10.1287/mnsc.2020.00038

发表日期：

2025

关键词：

approximate linear programming random features Markov decision processes Approximate Dynamic Programming Reinforcement Learning INVENTORY CONTROL options pricing

摘要：

Approximate linear programs (ALPs) are well-known models based on value function approximations (VFAs) to obtain policies and lower bounds on the optimal policy cost of discounted-cost Markov decision processes (MDPs). Formulating an ALP requires (i) basis functions, the linear combination of which defines the VFA, and (ii) a state relevance distribution, which determines the relative importance of different states in the ALP objective for the purpose of minimizing VFA error. Both of these choices are typically heuristic; basis function selection relies on domain knowledge, whereas the state-relevance distribution is specified using the frequency of states visited by a baseline policy. We propose a self-guided sequence of ALPs that embeds random basis functions obtained via inexpensive sampling and uses the known VFA from the previous iteration to guide VFA computation in the current iteration. In other words, this sequence takes multiple shots randomly approximating the MDP value function with VFA-based guidance between consecutive approximation attempts.
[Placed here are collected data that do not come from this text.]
Formula	Space group	Case	Method	Remark	Result
geikielite (MgTiO3)	R-3	-	r2SCANh	-	net magnetic moment μ 0.00 μB per atom
B4Os3	P6_3/mmc, hexagonal	-	DFT (r2SCAN)	-	V/N 9.8 Å³/atom
Rh3Bi4	C2/m	-	r2SCAN+rVV10	with spin-orbit coupling	signed distance to the hull of all other phases (positive above) 41 meV/atom
AlYZr	I4/mmm, tetragonal	-	DFT (r2SCAN)	-	largest site-resolved magnetic moment 0.23 μB; magnetic polarization J 0.09 T; abs(P(EF)) 40 %; energetic preference for ferromagnetism over the lowest-lying alternative ordering 7 meV per magnetic atom
Dion–Jacobson layered perovskite CsNb3O10Sr2	-	-	DFT (r2SCAN)	-	density 5.17 g/cm3; signed distance to the hull of all other phases (positive above) -13 meV/atom; cohesive energy (E_coh) 6.32 eV atom⁻¹
ordered Mg0.25Cd0.5Zn0.25Te	P-4m2, tetragonal	H_i	DFT (r2SCAN)	-	binding energy of a single interstitial H atom -1.77 eV; change in cell volume induced by one extra hydrogen atom 17.5 Å^3; change in total cell magnetisation on addition of one hydrogen atom 1 μB
Ge2H4Mg3O9	P31m, trigonal	-	r2SCAN+rVV10	-	self-trapping energy of the hole polaron 0.88 eV; self-trapped hole level depth 2.32 eV
Li15MnNO7	Pm, monoclinic	-	r2SCAN, with HSE06's ε∞	-	highest phonon frequency at Γ with the non-analytical term correction 735 cm⁻¹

r²SCAN+U gives SrV2SbO8 (C2/m) a calculated electronic band gap of 0.00 eV.

r2SCAN predicts that Pu3LiCs4O12 (Fmm2) has a calculated electronic band gap of 0.89 eV.

HSE06 gives CdYCsF6 (Imma) a calculated electronic band gap of 6.37 eV.

HSE06 gives Li2HfTiIr2Ge2 (P-4m2) a calculated electronic band gap of 1.80 eV.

Calculated properties

Compound & Functional & Remark & Result & experiment \\
\hline
β-(Al0.25Ga0.75)2O3–β-(Al0.75Ga0.25)2O3 heterointerface, strained to β-(Al0.25Ga0.75)2O3 (010) & a dielectric-dependent hybrid+SOC & - & conduction band lineup (β-(Al0.75Ga0.25)2O3 measured from β-(Al0.25Ga0.75)2O3) 1.01 eV; calculated band gap Eg of β-(Al0.25Ga0.75)2O3 5.58 eV; calculated band gap Eg of β-(Al0.75Ga0.25)2O3 6.78 eV & - \\
P63/mmc TaS2(0001) on R-3 MgPSe3(0001) & r²SCAN+rVV10 & - & minimum atom–atom distance between film and substrate 3.46 angstrom; interfacial dipole 0.172 eV & - \\
AlAs (110) contacted by Pd & r²SCAN with HSE06 band edges & this method failed a lab check: a barrier's change between two contacts on one III–V crystal; this method failed a lab check: a barrier's change between two nitrides or other such compounds on Si or Ge & ΦBn 1.04 eV; ΦBp 0.958 eV & Pd on AlAs: Schottky barrier for electrons = 1 eV (300 K, n-type, highest reported value) \\
2D heterostructure SnSe2/MoTe2 & r²SCAN+rVV10 with HSE06 band edges & unreliable, as it has next to no gap; this method failed a lab check: barrier for holes & valence band lineup (MoTe2 measured from SnSe2) 1.24 eV & - \\
Fm-3m TaC(100) on P42/mnm CoF2(110) & r²SCAN+rVV10 & this method failed a lab check: work of separation & work of separation 1.18 J/m2 & - \\
film of cubic GaAs (111)B on hexagonal CaIn2P2 (0001), fit 2 & r²SCAN+rVV10 & - & work of separation 1.65 J/m2; minimum atom–atom distance between film and substrate 2.57 angstrom; interfacial dipole 0.999 eV & - \\
2D heterostructure LaOBr/In2Se3-tet & r²SCAN+rVV10 & - & Eb 10.4 meV/Å^2; interlayer separation 3.53 angstrom; interfacial dipole -0.0488 eV & - \\
Ba0.5Pb0.5Zr0.25Hf0.75O3/SrZrO3 on BaSnO3(001) & a dielectric-dependent hybrid+SOC & - & valence band lineup (Ba0.5Pb0.5Zr0.25Hf0.75O3 measured from SrZrO3) 0.864 eV; calculated band gap Eg of Ba0.5Pb0.5Zr0.25Hf0.75O3 4.43 eV; calculated band gap Eg of SrZrO3 5.92 eV & - \\
P-3m1 SnS2(0001) on P-3m1 HfS2(0001) & r²SCAN+rVV10 with HSE06 band edges & - & valence band lineup (SnS2 measured from HfS2) -0.468 eV; conduction band lineup (SnS2 measured from HfS2) -0.0306 eV & - \\
BaO-ended BaZrO3 (001) with a Cu (001) overlayer & r²SCAN+rVV10 & - & interface spacing 2.44 angstrom & - \\
film of hexagonal Ta2GaC (0001) on tetragonal CuGaS2 (101) & r²SCAN+rVV10 & this method failed a lab check: work of separation & work of separation 2.84 J/m2 & - \\
film of hexagonal LaBr3 (10-10) on cubic CaF2 (111) & r²SCAN+rVV10 & - & work of separation 0.133 J/m2; minimum atom–atom distance between film and substrate 2.88 angstrom; interfacial dipole -0.0789 eV & - \\
monazite-type calcium sulfate & r²SCAN+rVV10 & - & DFT (r2SCAN+rVV10) work of adhesion to the silver (111) surface 0.38 J/m2; interface energy with Ag(111) (r2SCAN+rVV10) 1.31 J/m2; r2SCAN+rVV10 wetting ratio with Ag(111) 0.16 & - \\
film of trigonal SrZn2P2 (0001) on cubic SrF2 (111) & r²SCAN+rVV10 & - & work of separation 0.910 J/m2; minimum atom–atom distance between film and substrate 2.13 angstrom; interfacial dipole 1.43 eV & - \\
film of cubic Na2Se (111) on rhombohedral Al4C3 (0001) & r²SCAN+rVV10 & - & work of separation 0.371 J/m2; minimum atom–atom distance between film and substrate 2.62 angstrom; interfacial dipole -0.853 eV & - \\
Pb (111)/antimonene monolayer & r²SCAN+rVV10 with HSE06 band edges & this method failed a lab check: a barrier's change between two contacts, against spectra & ΦBn 0.660 eV; ΦBp 0.809 eV & - \\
formula & space group & system & theory & remark & result \\
\hline
Sn5Se7 & P21/m & - & DFT-r2SCAN & - & net magnetic moment μ 0.00 μB/atom \\
CdI2-type ZrSe2 & - & temperature: 900, bands: hse06, carriers: electrons, doping: 19 & perturbation theory (r2SCAN) & - & electronic relative permittivity ε_el provided to AMSET 10.7 \\
Nd2Pd3Pb5 & Cmc2_1 & - & DFT-r2SCAN & 4f moments left out & net magnetic moment μ 0.00 μB/atom \\
TiWB2 & Amm2 & - & DFT-r2SCAN & - & mass per unit volume 10.28 g/cc; formation energy ΔE_cp relative to the most competing phases 12 meV per atom; cohesive energy E_c 7.07 eV atom⁻¹; DOS at E_F 0.18 per eV per atom \\
CoPtF6 & R-3 & - & DFT-r2SCAN & - & net magnetic moment μ 0.38 μB/atom \\
CuCd(AsO4)(OH) & Pnma & - & r2SCAN+U & - & net magnetic moment μ 0.00 μB/atom \\
Ba2S & P4/nmm & - & DFT-r2SCAN & - & volume 44.2 A^3/atom \\
Fe5(PO4)4 & P-1 & - & r2SCAN+U & - & maximum local magnetic moment 4.01 μB; saturation magnetic polarisation J_s 0.00 T; ferromagnetic stabilization energy relative to the lowest competing magnetic order -8 meV per magnetic atom \\
CuGaGeS4 & I-4 & - & TASK & - & calculated offset of the lowest direct gap above the band gap from the TASK meta-GGA 0.16 eV \\
Zr3Fe8Sn & R3m & - & DFT-r2SCAN & - & bulk modulus 145 GPa \\
La6N5 & P-3m1 & - & r2SCAN+rVV10 & - & mass per unit volume 6.62 g/cc; formation energy ΔE_cp relative to the most competing phases -5 meV per atom; cohesive energy E_c 5.95 eV atom⁻¹; DOS at E_F 0.38 per eV per atom \\
Mn2Co3Si & P-3m1 & - & DFT-r2SCAN & - & formation energy -0.37 eV atom⁻¹ \\
CrAu5 & Cmmm & - & r2SCAN+rVV10 & - & formation energy -0.05 eV atom⁻¹ \\
Al2SbAs & I-42d & - & r2SCAN+rVV10 & - & net magnetic moment μ 0.00 μB/atom \\
Na2Ni3O6 & C2/m & temperature: 300 & Boltzmann equation in r2SCAN+U & - & average frequency-normalised phonon broadening at 300 K from r2SCAN+U Boltzmann transport calculations 1.03 %; off-diagonal share of the phonon thermal conductivity at 300 K in an r2SCAN+U BTE calculation 3.46 % \\
Mg5(PO4)3F & P6_3/m & - & GW (G0W0 from r2SCAN) & - & calculated band gap 9.03 eV \\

Compound; Symmetry; Method; Remark; Result; measured
rock-salt CaS; Fm-3m; MACE-MPA-0+D3(BJ) (machine-learned potential); -; mean atomic volume 22.5 A^3/atom; volume 23.03 Å³/atom (diffraction)
calcium chloride; Fm-3m, cubic; revTPSS; -; formation energy -2.44 eV/atom; CaCl2 (hydrophilite, Pnnm): formation enthalpy -795.8 kJ/mol (298.15 K)
zincblende aluminum phosphide; F-43m, cubic; PET-OMAD-S (machine-learned potential); -; mean atomic volume 20.5 A^3/atom; -
GaAl₂SbP₂; P3m1, trigonal; r2SCAN+rVV10; doubtful: the gap is so narrow that the bands may be inverted; conduction-band effective mass 0.14 m_e; -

Calculated properties

ordered Sn₀.₂₅Ge₁.₇₅C [P3m1], -0.5% strain applied along the [112̄0] axis by DFT (r2SCAN) → cell length a 3.523 Å, lattice constant c 17.83 Å, density 5.872 g/cm3, avg. NN distance r_NN 2.087 Å, min. Ge–1NN distance 1.968 Å, distance from Ge to its farthest first-shell neighbor 2.446 Å
CdHgSe₄Zn₂ [P4̄2m] by DFT (r2SCAN) → enthalpy of formation -0.7 eV atom⁻¹
ordered CdS₀.₇₅Se₀.₂₅ [P3m1] by DFT (r2SCAN) → enthalpy of formation -0.8 eV atom⁻¹
CoMg [Pm3̄m] by DFT (r2SCAN) → net magnetization 0.6 Bohr magnetons per atom
W2O3 [P63/mmc] by rVV10 → cell volume per atom 12 Å³ per atom
Al₂IrPt₂ [P3̄m1], at a pressure of 5 GPa by vdW-DF-cx → density of states N(E) averaged over approximately E_F ± 0.2 eV 0.240 states/eV per atom
MgSn2GeO4 [I4mm] by optB88-vdW (remark: doubtful) → directionally averaged hole effective mass (harmonic mean) 2.293 m0
AgCdO₄P [I4̄], lattice parameters set to NaCdPO₄ values by DFT (PBEsol) (remark: without LO-TO splitting) → top zone-centre optical mode 988 cm-1
Al₂GaN₃ [P3m1] by DFT (PBEsol) → minimum optical phonon frequency ω_min at the Γ point (imaginary modes negative) 144.6 cm-1, average lattice thermal conductivity at 300 K 131.6 W/(m K), κ_lat ⊥ c at 300 K 158.1 W/(m K), lattice contribution to the c-axis thermal conductivity at 300 K 78.73 W/(m K), mean phonon thermal conductivity κ_ph at 300 K, excluding phonon-isotope scattering 138.8 W/(m K)
GePd₅PtSi₂ [Amm2] by SOGGA11 → density of states N(E) averaged over approximately E_F ± 0.2 eV 0.215 states/eV per atom
Ca3MgO4 [Cmmm], -1.6% uniaxial strain along [001] by DFT (r2SCAN) → distance from Ca to its farthest first-shell neighbor 2.399 Å, strain averaged over the two transverse directions 0.384 %
NaSe [P1̄] by hybrid DFT (HSE06) → cell volume per atom 28 Å³ per atom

Self-guided ALPs mitigate domain knowledge during basis function selection and the impact of the state-relevance-distribution choice, thus reducing the ALP implementation burden. We establish high-probability error bounds on the VFAs from this sequence and show that a worst-case measure of policy performance improved. We find that these favorable implementation and theoretical properties translate to encouraging numerical results on perishable inventory control and options pricing applications, where self-guided ALP policies improve upon policies from problem-specific methods. More broadly, our research takes a meaningful step toward application-agnostic policies and bounds for MDPs.